Ming Lei <ming.lei@xxxxxxxxxx> · Tue, 5 Dec 2023 21:59:08 +0800

On Mon, Dec 04, 2023 at 03:19:15PM +0000, John Garry wrote:
> On 04/12/2023 13:45, Christoph Hellwig wrote:
> > On Tue, Nov 28, 2023 at 05:42:10PM +0000, John Garry wrote:
> > > ok, fine, it would not be required for XFS with CoW. Some concerns still:
> > > a. device atomic write boundary, if any
> > > b. other FSes which do not have CoW support. ext4 is already being used for
> > > "atomic writes" in the field - see dubious amazon torn-write prevention.
> > 
> > What is the 'dubious amazon torn-write prevention'?
> 
> https://docs.aws.amazon.com/AWSEC2/latest/UserGuide/storage-twp.html
> 
> AFAICS, this is without any kernel changes, so no guarantee of unwanted
> splitting or merging of bios.
> 
> Anyway, there will still be !CoW FSes which people want to support.
> 
> > 
> > > About b., we could add the pow-of-2 and file offset alignment requirement
> > > for other FSes, but then need to add some method to advertise that
> > > restriction.
> > 
> > We really need a better way to communicate I/O limitations anyway.
> > Something like XFS_IOC_DIOINFO on steroids.
> > 
> > > Sure, but to me it is a concern that we have 2x paths to make robust a.
> > > offload via hw, which may involve CoW b. no HW support, i.e.

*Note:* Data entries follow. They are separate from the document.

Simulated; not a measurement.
{"formula": "Sc8IrZn2", "space_group": "C2/m", "property": "magnetic ground state among collinear orders", "method": {"name": "r²SCAN", "program": "dft", "known_error": "On metals with no moment on V to Ni or in an f shell in our tests, it told rightly whether a magnet has a net moment or is an antiferromagnet in 4 of 7, gave moments to 7 of 18 that have no magnetic order, and made weak magnets' moments several times too large. Its competing phases and elements may have used any of our builds. Put on one zero, their energies agreed within 0.13 meV per atom in nine of ten, but about one magnetic run in fifty ended in another state."}, "notes": ["The moments are spins alone, and a site's is that within a sphere whose radius is about 0.4 of its atom's shortest bond.", "A label such as Sc1 counts that element's sites, in the structure's order.", "The values with spin–orbit coupling rest on a further run, with no atom moved and the spins started along c. All the others leave it out.", "The polarisation is averaged over about 0.1 eV."], "caution": "Some of these results are doubtful; see the notes after them.", "values": {"magnetic_order": "ferromagnetic", "kind_of_order_is_decided_in_this_method": false, "net_moment_μB_per_formula_unit": 1.51, "magnetisation_T": 0.076, "site_moments_μB": {"Sc1": 0.21, "Sc3": 0.11, "Sc4": 0.1}, "spin_polarisation_at_fermi_level_percent": 9, "with_spin_orbit": {"sizes_of_spin_moments_μB": {"Sc": {"from": 0.03, "to": 0.21}}, "net_spin_moment_μB_per_formula_unit": 1.52}, "without_it_on_the_same_k_points": {"sizes_of_spin_moments_μB": {"Sc": {"from": 0.03, "to": 0.21}}, "net_spin_moment_μB_per_formula_unit": 1.5}, "list_of_orders": [{"order": "parallel spins", "energy_meV_per_magnetic_atom": 0}, {"order": "spins opposed in none of the Sc1–Sc1 pairs at 4.81 Å, none at 5.34 Å, all at 5.43 Å and none at 7.19 Å", "energy_meV_per_magnetic_atom": 0.2}, {"order": "spins opposed in none of the Sc1–Sc1 pairs at 4.81 Å, all at 5.34 Å, all at 5.43 Å and all at 7.19 Å", "energy_meV_per_magnetic_atom": 3.5}, {"order": "spins opposed in none of the Sc1–Sc1 pairs at 4.81 Å, all at 5.34 Å, none at 5.43 Å and all at 7.19 Å", "energy_meV_per_magnetic_atom": 5.7}]}, "structure": {"cell": {"a": 16.078, "b": 4.808, "c": 6.357, "beta": 110.28}, "sites": [["Sc", "4i", 0.0919, 0, 0.44], ["Sc", "4i", 0.1624, 0, 0.9671], ["Sc", "4i", 0.3044, 0, 0.7002], ["Sc", "4i", 0.4771, 0, 0.215], ["Ir", "2a", 0, 0, 0], ["Zn", "4i", 0.3213, 0, 0.2973]], "relaxed_in": "r²SCAN", "starting_structure": "a calculated one from the Alexandria database"}, "ground_state": {"method": "r²SCAN", "program": "dft", "energy_above_hull_meV_per_atom": 39}, "notes_on_the_results": {"notes": ["By their coarse meshes of k-points, the list's energies can be several meV off.", "The magnetic order is undecided, since the lowest states are too close to rank with confidence. One of them has opposed spins and no net moment, and the values are for another. DFT often gives a metal weak moments that the real one lacks, so this one's may not be real.", "This is the lowest state found from 14 collinear starts. The list's distances and energies, per magnetic atom, are from rougher runs with fewer k-points, on the structure relaxed from parallel spins. With the full k-points, and relaxed only where that promised a gain, the best other state lies 0.6 meV per magnetic atom higher. The list leaves out further states, from +6.6 up. The atoms that count as magnetic here are half of the Sc."]}}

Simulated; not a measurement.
{"formula": "Mn5Co2", "space_group": "R-3m", "property": "altermagnetism and spin splitting", "method": {"name": "r²SCAN", "program": "dft", "known_error": "Its classing of a given order agreed with a second analysis for all 137 antiferromagnets in our tests, so it is as sure as the calculated order and structure."}, "notes": ["These values belong to the calculated collinear order, which may well not be the real one, and another order would have others.", "The remaining notes are on the crystal's structure and ground state.", "r²SCAN puts the magnetic metals Cr, Fe and Co too low in energy beside many of their compounds, so one that has been made can seem unstable, most of all where that element is among its competing phases.", "r²SCAN can give a metal moments that are too large, or that the real one lacks, and can choose the wrong order.", "r²SCAN's large moments on Mn made several metals' volumes over 5% too large in our tests."], "caution": "The crystal's structure or ground state is in some doubt; see the notes after the results.", "structure": {"cell": {"a": 4.172, "c": 17.743}, "sites": [["Mn", "3a", 0, 0, 0], ["Mn", "6c", 0, 0, 0.1412], ["Mn", "6c", 0, 0, 0.4236], ["Co", "6c", 0, 0, 0.2836]], "relaxed_in": "r²SCAN", "starting_structure": "a calculated one from the Alexandria database"}, "values": {"is_altermagnet": false, "largest_spin_moment_within_a_sphere_μB": 3.48}, "ground_state": {"method": "r²SCAN", "program": "dft", "energy_above_hull_meV_per_atom": 65, "magnetic_order": "antiferromagnetic"}, "notes_on_the_results": {"notes": ["In the calculated order, spins are parallel out to 2.48 Å, and opposed in all of the Mn1–Mn2 pairs at 2.51 Å and in none of the Co–Mn3 pairs at 2.51 Å. An element's sites are numbered as they come in the structure. The real crystal's pattern can be another.", "It isn't an altermagnet, since a translation takes one spin's atoms to the other's, which makes the two spins' bands the same at every k-point. None of the orders that were searched is one.", "The remaining notes are on the crystal's structure and ground state.", "The crystal's relaxation moved far from the starting structure.", "The crystal's relaxation began in space group C2/c with 14 atoms in the primitive cell, and ended within 0.03 Å of the higher symmetry of space group R-3m."]}}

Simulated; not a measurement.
{"formula": "YRuIrP2", "space_group": "I-4m2", "property": "electric field gradients and quadrupole couplings", "method": {"name": "r²SCAN", "program": "our DFT code", "known_error": "In our tests on 74 crystals, 83 quadrupole couplings of various elements lay typically 10% from the measured ones, and within 25% four times in five, though small ones can be far off."}, "notes": ["The gradients are for atoms at rest. Vzz is the tensor's principal value of largest size. A coupling is the size of eQVzz/h, for the isotope's tabulated quadrupole moment Q (Stone, IAEA, INDC(NDS)-0833, 2021). The gradients are calculated with harder PAW data than usual, which can change the gradients at elements other than Ir by about a tenth.", "Spin–orbit coupling is left out, which can move the gradients at and beside Ir. In our tests it moved some heavy elements' by next to nothing, and Bi's in Bi₂Se₃ by over half.", "The gradient at Ir is less sure than the known error says. In our repeats of gradients over 0.3 × 10²¹ V/m² that passed our other checks, our DFT code's and VASP's sizes differed by over a quarter at 17 of 48 sites of Ni and 12 of 44 of Ir, against 4% of all others."], "caution": "Some of these results are doubtful; see the notes after them.", "values": {"sites": {"Y": {"Vzz_1e21_V_per_m2": -2.72, "asymmetry": 0.0}, "Ru": {"Vzz_1e21_V_per_m2": -1.15, "asymmetry": 0.0, "isotope": "101Ru", "quadrupole_coupling_size_MHz": 12.8, "highest_NQR_line_MHz": 3.84}, "P": {"Vzz_1e21_V_per_m2": 3.75, "asymmetry": 0.58}}}, "structure": {"cell": {"a": 4.001, "c": 9.678}, "sites": [["Y", "2a", 0, 0, 0], ["Ru", "2c", 0, 0.5, 0.25], ["Ir", "2d", 0, 0.5, 0.75], ["P", "4e", 0, 0, 0.3817]], "relaxed_in": "r²SCAN", "starting_structure": "a calculated one from the Alexandria database"}, "ground_state": {"method": "r²SCAN", "program": "our DFT code", "energy_above_hull_meV_per_atom": 75, "magnetic_order": "none"}, "notes_on_the_results": {"notes": ["By Löwdin's projections, Ir's d orbitals hold 8.12 electrons, and dxy + dx²−y² − (dxz + dyz)/2 − dz² is −0.12, with z along the axis of Vzz. These counts move charge from anions to cations, so they compare only between sites with like neighbours, and to about 0.03 electron. A positive imbalance makes Vzz more positive, but uneven p orbitals, which aren't counted, often outweigh it.", "At Y, Ru and P, a coarser mesh of k-points may change the gradient by up to a quarter, or by 0.04 × 10²¹ V/m² where it is small."]}, "run_times": {"this_property": ["Our DFT code, r²SCAN single point with electric field gradients, 2 runs (5 atoms, 800 eV cutoff): 43 s (3,087 k-points) and 69 s (4,800 k-points) on 4 vCPUs (AMD EPYC).", "Our DFT code, r²SCAN single point (5 atoms, 1,125 k-points): 14 s on 4 vCPUs (AMD EPYC).", "Together these used 8.4 vCPU-minutes."]}}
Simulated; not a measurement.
{"formula": "Pt6In5B2", "space_group": "P-62m", "property": "plasma frequency and Fermi velocity", "method": {"name": "r²SCAN", "program": "The DFT code and BoltzTraP2 26.3.1", "known_error": "In our tests on 28 metals, its plasma frequencies missed the measured ones by 13% in the median and were mostly too high, most of all in the magnets Fe and FeSn, at 1.7 and 2.6 times the measured."}, "notes": ["BoltzTraP2 interpolated the bands from 216 irreducible k-points. The sums over the Fermi surface are at 300 K, without spin–orbit coupling. The plasma frequency is Drude's, unscreened. All electrons are taken to have one mean free path λ, which isn't calculated. Correlations that make electrons heavier are left out."], "values": {"plasma_frequency_eV": 4.28, "rms_fermi_velocity_1e5_m_per_s": 7.43, "resistivity_times_mean_free_path_1e-16_ohm_m2": 21.6, "lowest_plasma_frequency_eV": 4.06, "highest_plasma_frequency_eV": 4.39, "resistivity_times_mean_free_path_along_best_axis_1e-16_ohm_m2": 20.5, "resistivity_times_mean_free_path_along_worst_axis_1e-16_ohm_m2": 24.3}, "structure": {"cell": {"a": 6.849, "c": 5.54}, "sites": [["Pt", "6i", 0.2499, 0, 0.2465], ["In", "2c", "1/3", "2/3", 0], ["In", "3g", 0.5896, 0, 0.5], ["B", "1a", 0, 0, 0], ["B", "1b", 0, 0, 0.5]], "relaxed_in": "r²SCAN", "starting_structure": "a calculated one, made by putting other elements into a structure from the Materials Project or the Crystallography Open Database and relaxing it with the learned potential PET-OMat"}, "ground_state": {"method": "r²SCAN", "program": "dft", "energy_above_hull_meV_per_atom": 50, "magnetic_order": "none"}, "notes_on_the_results": {"notes": ["The plasma frequency is 4.39 eV in the ab plane and 4.06 along c, with a root mean square of 4.28. On their own k-mesh, these sums have 0.22 states per eV and atom at the Fermi level.", "The resistivity times λ is 20.5 × 10⁻¹⁶ Ω m² in the ab plane and 24.3 along c, with a harmonic mean of 21.6."]}, "run_times": {"this_property": ["r²SCAN single point with band energies (13 atoms, 252 k-points, bands at 40 k-points): 33 s on 4 vCPUs (AMD EPYC).", "r²SCAN single point with band energies, 4 runs (13 atoms, 252 k-points): from 16 s (bands at 98 k-points) to 45 s (bands at 320 k-points) on 16 vCPUs (AMD EPYC), summing to 2.1 min.", "BoltzTraP2, band interpolation and Boltzmann transport, 3 runs (13 atoms): from 6 s (5 bands, 40 irreducible k-points) to 8 s (6 bands, 216 irreducible k-points) on 4 vCPUs (AMD EPYC), summing to 21 s.", "Together these used 38 vCPU-minutes."]}}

CoW always
> > 
> > Relying just on the hardware seems very limited, especially as there is
> > plenty of hardware that won't guarantee anything larger than 4k, and
> > plenty of NVMe hardware without has some other small limit like 32k
> > because it doesn't support multiple atomicy mode.
> 
> So what would you propose as the next step? Would it to be first achieve
> atomic write support for XFS with HW support + CoW to ensure contiguous
> extents (and without XFS forcealign)?
> 
> > 
> > > And for no HW support, if we don't follow the O_ATOMIC model of committing
> > > nothing until a SYNC is issued, would we allocate, write, and later free a
> > > new extent for each write, right?
> > 
> > Yes. Then again if you do data journalling you do that anyway, and as
> > one little project I'm doing right now shows that data journling is
> > often the fastest thing we can do for very small writes.
> 
> Ignoring FSes, then how is this supposed to work for block devices? We just
> always need HW support, right?

Looks the HW support could be minimized, just like what Google and Amazon did,
16KB physical block size with proper queue limit setting.

Now seems it is easy to make such device with ublk-loop by:

- use one backing disk with 16KB/32KB/.. physical block size
- expose proper physical bs & chunk_sectors & max sectors queue limit

Then any 16KB aligned direct WRITE with N*16KB length(N in [1, 8] with 256
chunk_sectors) can be atomic-write.

Thanks,
Ming